Running command: /usr/local/driveworks/bin/launcher --binPath=/usr/local/driveworks/bin --spec=/home/nvidia/zhensheng/orin_ws/nv_driveworks_demo/target/aarch64/install/example/dwcgf_helloworld/graphs/app/DWCGFHelloworld.app.json --logPath=/home/nvidia/zhensheng/orin_ws/nv_driveworks_demo/target/aarch64/install/example/dwcgf_helloworld/LogFolder --path=/usr/local/driveworks/bin --datapath=/home/nvidia/zhensheng/orin_ws/nv_driveworks_demo/target/aarch64/install/example/dwcgf_helloworld/data --dwdatapath=/home/nvidia/zhensheng/orin_ws/nv_driveworks_demo/target/aarch64/install/example/dwcgf_helloworld/data --vdcpath=/usr/local/driveworks/bin --schedule=/home/nvidia/zhensheng/orin_ws/nv_driveworks_demo/target/aarch64/install/example/dwcgf_helloworld/bin/DWCGFHelloworld__standardSchedule.stm --start_timestamp=0 --mapPath=maps/sample/sanjose_loop --loglevel=DW_LOG_VERBOSE --fullscreen=0 --winSizeW=1920 --winSizeH=1200 --virtual=1 --disableStmControlLogger=1 --gdb_debug=0 --app_parameter= > /home/nvidia/zhensheng/orin_ws/nv_driveworks_demo/target/aarch64/install/example/dwcgf_helloworld/LogFolder/launcher.log 2>&1
Check if reset NetworkStack needed
Restore LD_LIBRARY_PATH to 
=======================================================================
launcher exit status: 33

stm_master.log shows the following

appExecutable: stm_master
argv[0] : /usr/local/driveworks/bin/stm_master
argv[1] : --schedule=/home/nvidia/zhensheng/orin_ws/nv_driveworks_demo/target/aarch64/install/example/dwcgf_helloworld/bin/DWCGFHelloworld__standardSchedule.stm
argv[2] : --allow-unregistered-runnables
argv[3] : --soc=TegraA
argv[4] : --timeout-us=60000000
argv[5] : -m
argv[6] : -v
argv[7] : --schedule-manager-name=CGF-ScheduleManager
argv[8] : --num-input-schedule=1
[STM WARNING]:[av/stm/runtime/src/core/stdout.c][logSetVerbose] [25]: Verbose mode has been enabled for STM. ***Note that this mode affects STM latency guarantees, and is meant for use only in debugging.

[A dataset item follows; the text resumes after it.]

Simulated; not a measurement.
{"formula": "Ni9Zn2Sn", "space_group": "P4/mmm", "property": "band gap", "method": {"name": "HSE06, without phonons or spin–orbit coupling", "program": "dft", "known_error": "In our tests HSE06 closed several narrow gaps, of up to 0.3 eV, and an optical one of 0.75 eV. A zero can also be false where the real crystal has a lower symmetry."}, "notes": ["The remaining notes are on the crystal's structure and ground state.", "r²SCAN can give a metal moments that are too large, or that the real one lacks, and can choose the wrong order."], "caution": "The crystal's structure or ground state is in some doubt; see the notes after the results.", "structure": {"cell": {"a": 3.615, "c": 10.605}, "sites": [["Ni", "1a", 0, 0, 0], ["Ni", "2e", 0, 0.5, 0.5], ["Ni", "2g", 0, 0, 0.338], ["Ni", "4i", 0, 0.5, 0.1781], ["Zn", "2h", 0.5, 0.5, 0.3398], ["Sn", "1c", 0.5, 0.5, 0]], "relaxed_in": "r²SCAN", "starting_structure": "a calculated one from the Alexandria database"}, "values": {"band_gap_eV": 0.0}, "ground_state": {"method": "r²SCAN", "program": "dft", "energy_above_hull_meV_per_atom": 26, "band_gap_eV": 0.0, "band_gap_with_spin_orbit_eV": 0.0, "magnetic_order": "ferromagnetic", "kind_of_order_is_decided_in_this_method": false}, "notes_on_the_results": {"notes": ["Neither spin has a gap at the Fermi level in HSE06.", "The remaining notes are on the crystal's structure and ground state.", "The magnetic order is undecided, since the lowest states are too close to rank with confidence."]}, "run_times": {"this_property": ["HSE06 single point with band energies (12 atoms, 128 k-points, bands at 8 k-points, spin-polarised): 66 s on 16 vCPUs (AMD EPYC).", "HSE06 single point (12 atoms, 128 k-points, spin-polarised): 58 s on 16 vCPUs (AMD EPYC).", "Together these used 33 vCPU-minutes."]}}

Do not use '-v' for performance testing.
[STM INFO]:[av/stm/runtime/src/master/master.c][stmMasterInitScheduleList] Input Schedule: /home/nvidia/zhensheng/orin_ws/nv_driveworks_demo/target/aarch64/install/example/dwcgf_helloworld/bin/DWCGFHelloworld__standardSchedule.stm
[STM INFO]:[av/stm/runtime/src/master/master.c][stmMasterInitScheduleList] Following 1 schedules provided.
[STM INFO]:[av/stm/runtime/src/master/master.c][stmMasterInitScheduleList] 	 Schedule0 : /home/nvidia/zhensheng/orin_ws/nv_driveworks_demo/target/aarch64/install/example/dwcgf_helloworld/bin/DWCGFHelloworld__standardSchedule.stm.
[STM INFO]:[av/stm/runtime/src/master/master.c][stmMasterInitClientPerSchedule] Schedule ID : 0
[STM INFO]:[av/stm/runtime/src/master/master.c][stmMasterInitClientPerSchedule] 	Client name: helloworld_process0
[STM INFO]:[av/stm/runtime/src/master/master.c][stmMasterInitClientPerSchedule] 	Client soc: TegraA
[STM INFO]:[av/stm/runtime/src/master/master.c][stmMasterInitClientPerSchedule] 	Client name: framesync_TegraA_helloworldHyperepoch_helloworldEpoch
[STM INFO]:[av/stm/runtime/src/master/master.c][stmMasterInitClientPerSchedule] 	Client soc: TegraA
!ERR![L:91]:nvsciipc_ipc_check_end: endpoint is already occupied by (pid:71396)
!ERR![L:971]:nvsciipc_ipc_open_endpoint: init resources is failed: 514
!ERR![L:581]:nvsciipc_ipc_close_endpoint_internal: stm_73746d_0: pid is changed (71396->71487) shm header is NOT cleared
!ERR![L:1071]error: NvSciIpcOpenEndpoint: 
!ERR![L:1072]stm_73746d_0: 514
av/stm/runtime/src/master/master.c:124 assertion failure, errno=0 (Success)

Additional context

this bug is happen occasionally.

Dear @lizhensheng,
what is the frequency of occurrence of this issue? When you hit this error, You continuously get it every run after that? If so, does restart fix the issue?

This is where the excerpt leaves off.